Utilites for validating data normalization and standardization (#223)

Balandat · facebook-github-bot · commit a107ff95a34c · 2019-08-09T14:36:41.000-07:00
Summary: Adds utilities that make it easy to check whether input data is free of NaNs, normalized (for inputs), and standardized (for targets). Addresses part of #209 - these utilities will need to be called in the various model constructors, but that will be a separate PR. We should add some `debug` setting to `settings.py` (on by default) that calls these checks on the input data with `raise_on_fail=False`. Pull Request resolved: #223 Reviewed By: sdaulton Differential Revision: D16685285 Pulled By: Balandat fbshipit-source-id: eb54f9f4d383a1b3078f253b74f707d9c8213d86
diff --git a/botorch/exceptions/__init__.py b/botorch/exceptions/__init__.py
@@ -2,10 +2,16 @@
 
 # Copyright (c) Facebook, Inc. and its affiliates. All Rights Reserved
 
-from .errors import BotorchError, CandidateGenerationError, UnsupportedError
+from .errors import (
+    BotorchError,
+    CandidateGenerationError,
+    InputDataError,
+    UnsupportedError,
+)

___

▸ Your task
According to the commit on data validation utilities, which name is newly added to the import from .errors in botorch/exceptions/__init__.py?

___

Calculated properties

According to DFT-HSE06, a sheet of VSSe (remark: doubtful: the run may have ended in a false, metastable or unconverged electronic or spin state) has a theoretical band gap of 0.00 eV.
At the HSE06@PBE level, trigonal Al2Se3 (P-3m1, trigonal) shows a theoretical band gap of 1.03 eV. When Al2Se3 (defect wurtzite, P63mc) is measured, the band gap is 3.1 eV (300 K).
At the DFT-HSE06 level, hexagonal Sn2SbCl (P-6m2, hexagonal) shows a theoretical band gap of 0.00 eV.
According to GW (G0W0 from PBE), cubic HfO2 has a theoretical band gap of 5.31 eV. Measurements on HfO2 (monoclinic, P21/c) find a band gap of 5.7 eV.
At the HSE06@PBE level, 3C-SiC (F-43m) (+1% uniaxial strain along [110]) shows a theoretical band gap of 2.18 eV. When unstrained SiC (3C, F-43m) is measured, the band gap is 2.3 eV (indirect).
According to optB88-vdW, rhombohedral AgCrSeTe (R3m, rhombohedral) ((0001)-plane biaxial strain: +3%, cell clamped out of plane) has a theoretical band gap of 0.00 eV.
According to MS2, monoclinic Pt2Pd2GeSi3 (Pm, monoclinic) has a theoretical band gap of 0.00 eV.
At the SCAN level, orthorhombic ZrWC2 (Pmm2, orthorhombic) (-3% uniaxial strain parallel to [001]) shows a theoretical band gap of 0.00 eV.
According to DFT-PBEsol, rhombohedral Ga3Al2Sb5 (R3m, rhombohedral) (+1.5% uniaxial strain parallel to [1-100]) (remark: doubtful: the gap is so narrow that the bands may be crossed or inverted) has a theoretical band gap of 0.14 eV. As measured, Al0.4Ga0.6Sb (alloy, F-43m) has a band gap of 1.16 eV (300 K, cast ingot, p-type 8.6e17 to 2.8e18 cm-3, optical).
At the HSE06@PBE level, a 2D slab of GaS (εyy = +1.5%, other strain components zero, y in-plane and ⊥ shortest lattice vector) shows a theoretical band gap of 3.24 eV.
At the DFT-HSE06 level, hexagonal In2SbI (P63mc, hexagonal) ((0001) biaxial strain, ε = -1%) shows a theoretical band gap of 0.67 eV.
According to DFT-PBEsol, orthorhombic TaNbO5 (Cmcm, orthorhombic) has a theoretical band gap of 1.28 eV.
According to AM05, Fe3Pt5 (Pm) has a theoretical band gap of 0.00 eV.
At the DFT (LDA) level, trigonal WMoSTe3 (P3m1, trigonal) ((0001)-plane biaxial strain: +2.4%, cell clamped out of plane) shows a theoretical band gap of 0.00 eV.
According to DFT-r2SCAN, orthorhombic TiWO4 (Cmmm, orthorhombic) (cell parameters taken from NbWO4) has a theoretical band gap of 0.00 eV.
According to DFT-PBEsol, rhombohedral W2N (R-3m, rhombohedral) has a theoretical band gap of 0.00 eV.
According to DFT-PBE, PdPt3Si4 (Pm) has a theoretical band gap of 0.00 eV.
According to DFT-r2SCAN, Ti4CoNiCu2 (P4mm) (+3.6% biaxial strain in the (110) plane) has a theoretical band gap of 0.00 eV.
At the GW (G0W0 from LDA) level, tetragonal GeO2 (under an applied pressure of 10 GPa) shows a theoretical band gap of 4.30 eV. In the lab, GeO2 (rutile, P42/mnm) at ambient pressure shows a band gap of 4.68 eV (10 K, optical absorption).
At the DFT-r2SCAN level, hexagonal Co2AgCu (P-6m2, hexagonal) shows a theoretical band gap of 0.00 eV.
According to DFT (LDA), 1T-ZrS2 (cell parameters taken from ZrSe2) has a theoretical band gap of 0.93 eV. In the lab, unstrained ZrS2 (C6, P-3m1) shows a band gap of 1.68 eV (indirect).
At the HSE06@PBE level, Ba3SrTa2O9 (P63/mmc) (-2.4% biaxial strain in the (10-10) plane) shows a theoretical band gap of 5.59 eV.
According to DFT-r2SCAN, orthorhombic NbTiSe4 (Pmn21, orthorhombic) has a theoretical band gap of 0.00 eV.
At the GW (G0W0 from LDA) level, tetragonal KMgP (P4/nmm, tetragonal) shows a theoretical band gap of 2.61 eV.
At the DFT-PBEsol level, rhombohedral Cd2Zn3S3Se2 (R3m, rhombohedral) shows a theoretical band gap of 1.17 eV.
According to GW (G0W0 from PBE), monoclinic YNbO4 (P21, monoclinic) ((100) biaxial strain, ε = -0.8%) has a theoretical band gap of 3.90 eV. In experiments on unstrained YNbO4 (C2/c), the optical gap is 4.4 eV (luminescence excitation spectrum).
At the PBE+D3(BJ) level, tetragonal CaHg2Sb2 (I4/mmm, tetragonal) shows a theoretical band gap of 0.00 eV.
At the DFT (LDA) level, 2H-WSe2 (P63/mmc, hexagonal) shows a theoretical band gap of 0.85 eV. Experiment gives it a band gap of 1.16 eV (single crystal, indirect, photocurrent spectroscopy).
According to DFT (LDA), tetragonal Hf2Zr2TiN5 (I4mm, tetragonal) (shear strain of +3.6% between the [001] and [110] directions) has a theoretical band gap of 0.00 eV.
According to vdW-DF-cx, monoclinic TiHf2NbO8 (P2, monoclinic) (under uniaxial strain of +1.5% in the [010] direction, other dimensions fixed) has a theoretical band gap of 0.00 eV.
According to DFT-PBEsol, hexagonal LiAg3 (P63/mmc, hexagonal) ((0001) biaxial strain, ε = +3%) has a theoretical band gap of 0.00 eV.
According to DFT-r2SCAN, monoclinic W2TeO9 (Cm, monoclinic) has a theoretical band gap of 1.86 eV.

___

▸ Result below
InputDataError